- _What is required_
List every deep learning framework that the 2018 AI/ML review below names as supported by Databricks.

2018 in AI/ML

Well, 2018 is dead and gone. Time to take a look back at the year in AI/ML.

A reminder that I work for DataRobot. This is my personal blog. Opinions are mine.

On the Move

It’s hard to believe that Amazon Web Services introduced Amazon SageMaker just a year ago, but here we are. AWS moved aggressively to enhance the service with new native and partner capabilities. The service still targets the experienced AWS developer, but AWS can move upmarket if it chooses. Joyent CTO Brian Cantrill tweets:

Am waiting for the year that reInvent goes full Red Wedding, locking the doors and announcing that every attendee’s product or service is now a forthcoming AWS offering. Or maybe that was this year?

Reinforcement learning is among the new bits in SageMaker. If you want to push your toddler into an AI career, AWS announced DeepRacer, an autonomous model race car. Just in time for Christmas.

AWS also announced Amazon Forecast at re:Invent. Amazon Forecast is a managed service for time series analysis. As a global retailer, Amazon has a huge forecasting problem and skills to match. Marketing materials stress AWS’ deep experience in retail forecasting, a credential that would appeal to retailers if retailers wanted to do business with AWS. They don’t however, so AWS might want to shut up about its retailing chops.

Dataiku did not do well in Gartner’s 2018 MQ, dropping like a stone to the bottom of the Ability to Execute axis. Not quite the bottom: Dataiku did better than Teradata. “We beat Teradata” gives cold comfort when you note that Teradata deprecated Aster and exited the category.

To its credit, Dataiku responded to the issues that Gartner surfaced, adding a deployment API and containerized engines. Customer ratings in Gartner PeerInsights look strong, which bodes well for Dataiku’s position in the 2019 MQ.

Update: Dataiku announces a $101 million Series C round of venture capital. Iconiq Capital leads the round, with Alven Capital, Battery Ventures, Dawn Capital and FirstMark Capital also participating. Alven, Battery, and FirstMark all participated in Dataiku’s B round in 2017.

Databricks wants to be more than “the people who invented Apache Spark.” That’s a self-limiting value proposition: to the extent that Spark matures and stabilizes, customers are less likely to need Matei Zaharia to tune their RDDs.

In its first few years, Databricks was little more than Spark on AWS, and its main emphasis was on data engineering. Starting last year, the company pivoted towards the AI and machine learning market. This meant supporting a wider range of Java, Python, R, and Scala packages as well as Spark ML and Spark packages. Databricks also broadened its support for deep learning frameworks, including TensorFlow, MXNet, Keras, PyTorch, Caffe and Microsoft Cognitive Toolkit.

The pivot pays dividends. Earlier this year, Databricks scored a “Visionary” rating in Gartner’s 2018 MQ, thanks to its innovation and scalability. In June, Databricks introduced MLFlow for tool integration, experiment tracking, reproducibility, and model deployment. That’s a positive step towards an integrated data science and machine learning platform.

- _Study material_
Computed values

Crystal; Symmetry; System; Theory; Remark; Result; expt.
Mg6NiPtPd4; I4/mmm; uniaxially strained by -1.6% along [001]; r²SCAN; -; mean transverse strain 0.687 %; -
CaPdAuAg; I-4m2; -; r²SCAN+SOC; -; volume 18.6 Å³ per atom; -
InFeBr6; P-1; -; MS1; -; largest spin moment on one atom 3.878 μB; -
Na2Be2AsP; C2/m; -; r²SCAN; -; static dielectric constant 10.6; -
ScAlTe3; P2_1/m; -; PET-OMAD-S+D3(BJ) (machine-learned potential); -; volume 29.2 Å³ per atom; -
ZrTi3Ag4; P4mm; -; HSE06; -; density of states within about 0.2 eV of the Fermi level 0.463 states/eV per atom; -
Ba2SrCl6; P-62m; -; LDA; -; elastic Debye temperature 258.5 K; -
CsBH4; F-43m; -; HSE06; -; "lattice constant a 7.363 Å; density 2.458 g/cm³; mean distance to the nearest neighbour 1.546 Å"; CsBH4 (Fm-3m): density 2.4 g/cm³
ZnTiIrGa; F-43m; -; HSE03; -; computed band gap 0.58 eV; -
GaAl3AsSb3; P3m1; -1.2% uniaxial strain along [0001]; HSE06; -; volume 27.5 Å³ per atom; -
AuMg5; P-62m; -; HSE06; without LO-TO splitting; highest zone-center phonon frequency 294 cm⁻¹; -
Ba3GeO5; P-43m; -; rigid-ion Morse (force field); -; lowest optical phonon at the zone centre (negative if imaginary) 45.66 cm⁻¹; -
In2AlAs2P; Cm; -; vdW-DF-cx; -; mean electron effective mass 0.06 electron masses; -
triiron silicide (Fe3Si); Fm-3m; uniaxially strained by -1.6% along [001]; r²SCAN; -; "density 7.304 g/cm³; mean distance to the nearest neighbour 2.436 Å; shortest distance from Si to its first shell of neighbours 2.436 Å; longest distance from Si to its first shell of neighbours 2.436 Å; mean transverse strain 0.776 %"; unstrained Fe3Si (Fm-3m): density 7.191 g/cm³ (single crystal, 293 K)
Pb2SeBr2; R-3m; -; SCAN+rVV10; -; computed smallest direct gap 1.630 eV; -
LuSc3O6; R3; -; MACE-MPA-0 (machine-learned potential); without LO-TO splitting; highest zone-center phonon frequency 608 cm⁻¹; -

[PBE] Al5PAs4 (R3m): min. optical phonon freq. at Γ (imag. as negative) = 52.93 cm^-1
[revPBE] (11-20) rhombohedral CoNiSi4 surface (R-3m), film thickness 7.5 Å: workfunction = 4.86 eV
[PBEsol] (001) delta-HfN surface, film thickness 13.6 Å: workfunction = 2.36 eV; vs experimental value: HfN (Fm-3m): work function = 3.7 eV
[HSE06] ZnSe, (110) thin film, approx. thickness 12 Å, S instead of the outermost Se: electron affinity = 3.71 eV
[r2SCAN+D3(BJ)] orthorhombic NaAlTe2 (Amm2), neutral antisite aluminum on the sodium sublattice, 36-atom supercell, elemental reference states (remark: doubtful: it includes the strain energy of another functional's geometry): defect formation enthalpy ΔHf = 0.40 eV
[SCAN] wurtzite AlN, neutral native aluminum interstitial, supercell size: 48 atoms: net spin magnetic moment per cell = 1 μ_B, maximum spin magnetic moment on a single atom = 0.040 μ_B
[WC] cubic ordered Ta0.25Nb0.75 (Fm-3m): DOS within ~0.2 eV of EF = 1.509 states/eV per atom, average electron speed at the Fermi level = 5.223 10⁵ m/s
[WC] Nb2GaC MAX phase, phosphorus on the carbon site, sublattice concentration 1/8 (remark: doubtful: it includes the strain energy of another functional's geometry): substitution energy E_sub = 1.49 eV
[r2SCAN] (110) cubic GaAs surface, film thickness 16.0 Å: average nearest-neighbour interatomic distance = 2.442 Å, slab thickness between the outermost nuclei = 14.51 Å, minimum distance between any two atoms = 2.422 Å
[PBEsol] (111) cubic NiSi2 surface (Fm-3m), film thickness 9.3 Å: surface formation energy = 1.21 J/m^2
[PBEsol] (010) orthorhombic Fe2Co surface (Fmmm), film thickness 4.0 Å: surface formation energy = 2.64 J/m^2
[PBEsol] monoclinic ordered In0.75Al0.25N (Pm), carbon on the nitrogen site (next to 1 Al and 3 In), sublattice concentration 1/16 (remark: doubtful: the moment doesn't fit the electron count, so bands are partly filled on this k-mesh): calculated energy gap between occupied and unoccupied states = 0.000 eV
PBEsol gives V5Ge in Cmmm a calculated density of 6.95 g/cm³, an energy above the convex hull of competing phases of 60 meV/atom and a N(EF) of 0.85 per eV per atom.

r²SCAN predicts that Pt7Y3Si4 in C2/m has a calculated density of 12.17 g/cm³, an energy above the convex hull of competing phases of 14 meV/atom, an atomisation energy per atom of 6.23 eV/atom and a N(EF) of 0.33 per eV per atom.

r2SCAN+rVV10 gives ZrTl2I6 in R-3 a calculated density of 5.78 g/cm³, an energy above the convex hull of competing phases of 17 meV/atom and an atomisation energy per atom of 3.09 eV/atom.

r2SCAN+rVV10 gives In2Nb5 in I4/mmm a calculated density of 8.73 g/cm³, an energy above the convex hull of competing phases of 21 meV/atom, an atomisation energy per atom of 5.67 eV/atom and a N(EF) of 0.57 per eV per atom.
{"compound": "C11H9AgClN3S", "space_group": "P-1", "method": "r2SCAN+rVV10 shifted to the HSE06 gap", "long-wavelength index of refraction": 1.90, "high-frequency dielectric constant ε∞": 3.61, "real refractive index (589 nm)": 1.96, "long-wavelength Δn": 0.484, "refractive-index anisotropy at 589 nm": 0.558, "Abbe number Vd": 18}
{"compound": "LuRu2Si2", "space_group": "I4/mmm, tetragonal", "method": "r2SCAN", "elastic tensor component C11 [GPa]": 290, "elastic tensor component C12 [GPa]": 130, "elastic tensor component C13 [GPa]": 111, "elastic tensor component C33 [GPa]": 259, "elastic tensor component C44 [GPa]": 71.1, "elastic tensor component C66 [GPa]": 126}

- _Task answer_
TensorFlow, MXNet, Keras, PyTorch, Caffe and Microsoft Cognitive Toolkit.